Author`s name Dmitry Sudakov

Eight years of Putin’s reforms earned Russia trillion petrodollars

Oil prices have recently reached the level of 99 dollars per barrel, making market traders believe that the time when the price hits the level of $100 per barrel and higher is just around the corner. However, oil was nearly four times cheaper during the first years of Putin’s presidency, the Vedomosti newspaper marks.

If average annual oil prices remain the same, but natural gas becomes more expensive, Russia is going to gain about $290 billion for oil, gas and petroleum products export, specialists say. The export of raw materials is supposed to bring about $800 million profit daily. If oil prices stay on the level of $100 per barrel, annual exports and budget incomes would receive about $90 and $70 billion more, respectively, than in 2006, when oil cost $60 per barrel.

In 2007 oil and gas incomes are going to reach $220 billion (151.1 billion or 60.9 percent of export incomes in January – September, Russia’s Central Bank said. Russia’s oil and gas exports are expected to total 893 billion dollars in 2000-2007. The number will most likely make a trillion dollars by the time the new president takes office in Russia next spring.
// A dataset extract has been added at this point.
First-principles data

r2SCAN+D3(BJ)-ATM+SOC gives Sc₄AlC₂Sb (space group P6̄m2) (remark: doubtful: it includes the strain energy of another functional's geometry) a formation enthalpy of -0.8 eV atom⁻¹. PBEsol predicts that In4GaN5 (space group I-4) (remark: doubtful: two programs disagree under PBEsol) has a formation enthalpy of -0.1 eV atom⁻¹. PBEsol predicts that Sr₃AlO₄F (space group I4/mcm) has a formation enthalpy of -3.1 eV atom⁻¹. optPBE-vdW gives Fr₅HBr₄ (space group I4/m) a formation enthalpy of -1.6 eV atom⁻¹. LDA gives CsNa₂YCl₆ (space group R3) a formation enthalpy of -2.2 eV atom⁻¹. SCAN+rVV10 predicts that Ti2ZrS5Se (space group P3m1) has a formation enthalpy of -1.6 eV atom⁻¹. r2SCAN+D3(BJ) gives Mg₂AlSi (space group Amm2) (remark: doubtful: it includes the strain energy of another functional's geometry) a formation enthalpy of 0.0 eV atom⁻¹. r2SCAN+rVV10 gives Cs₂SrMgBr₆ (space group Fm3̄m) a formation enthalpy of -2.3 eV atom⁻¹. PBEsol gives CrCu₃ (space group Pm3̄m) a formation enthalpy of 0.3 eV atom⁻¹. PBEsol predicts that Mn2Fe4AlIn5 (space group I4/mmm) has a formation enthalpy of 0.2 eV atom⁻¹. LDA gives Mg₆Hf₂ZrIn₃ (space group C2/m) (remark: doubtful: it includes the strain energy of another functional's geometry) a formation enthalpy of -0.2 eV atom⁻¹. PBEsol predicts that KCdF₂Br (space group P4/mmm) has a formation enthalpy of -2.0 eV atom⁻¹. rSCAN gives WCu₂ (space group P6/mmm) a formation enthalpy of 0.4 eV atom⁻¹. BEEF-vdW predicts that BaSrMgIn (space group F4̄3m) has a formation enthalpy of -0.3 eV atom⁻¹. PBEsol predicts that LiO₄Cl (space group I4̄2m) has a formation enthalpy of -0.7 eV atom⁻¹. Measurements on LiO4Cl (Pnma) find a formation enthalpy of -381 kJ/mol (298.15 K). SCAN+rVV10 gives In₂GaBP₄ (space group Pmm2) (remark: doubtful: it includes the strain energy of another functional's geometry) a formation enthalpy of -0.2 eV atom⁻¹. PET-OMAD-S (machine-learned potential) gives TiCuZnIn (space group Pmmm) a formation enthalpy of -0.1 eV atom⁻¹. PET-OMAD-S (machine-learned potential) gives PtPdPb4 (space group P4/mmm) a formation enthalpy of -0.2 eV atom⁻¹. optB88-vdW predicts that SrZnCuGe₂ (space group I4̄m2) has a formation enthalpy of -0.4 eV atom⁻¹. HSE06 predicts that CrB-type TiB (remark: doubtful: it includes the strain energy of another functional's geometry) has a formation enthalpy of -0.9 eV atom⁻¹. Measurements on TiB (Pnma) find a formation enthalpy of -160.25 kJ/mol (298 K). HSE06 gives SrAgGa₃ (space group I4mm) (remark: doubtful: it includes the strain energy of another functional's geometry) a formation enthalpy of -0.4 eV atom⁻¹. r2SCAN+SOC gives Fr₂LuAgI₂Br₄ (space group I4/mmm) a formation enthalpy of -1.8 eV atom⁻¹. vdW-DF3-opt2 gives Na2TeCl4I2 (space group I4/m) (remark: doubtful: it includes the strain energy of another functional's geometry) a formation enthalpy of -1.2 eV atom⁻¹. SevenNet-0 (machine-learned potential) predicts that K2PdS2 (space group Cmc21) has a formation enthalpy of -0.9 eV atom⁻¹.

Expensive oil gave many opportunities to the Russian government. State-run investment plans became much less dependant on foreign investments. Petrodollars are capable of solving quite a number of problems including the raise of pensions and public sector employee wages.

The profit of oil and gas enterprises received during the above-mentioned period made up $150 billion. The companies will pay 700-730 billion dollars of taxes and duties to the government during 2000-2007.

Opinions vary on how the government should spend the unexpected wealth. Some officials say that investments in strategic industries are a necessary, but a transitional measure.

Russian authorities have spent not less a trillion dollars on the social sphere during eight years of Putin’s presidency. But now it is impossible to find out how many petrodollars were contributed to this amount. Expenses were rising along with the GDP. This year about $170-180 billion is expected to be spent on social needs.

The inflow of petrodollars has a downside too: it stimulates the ruble strengthening and the inflation rate. These two factors may destabilize Russia’s economy.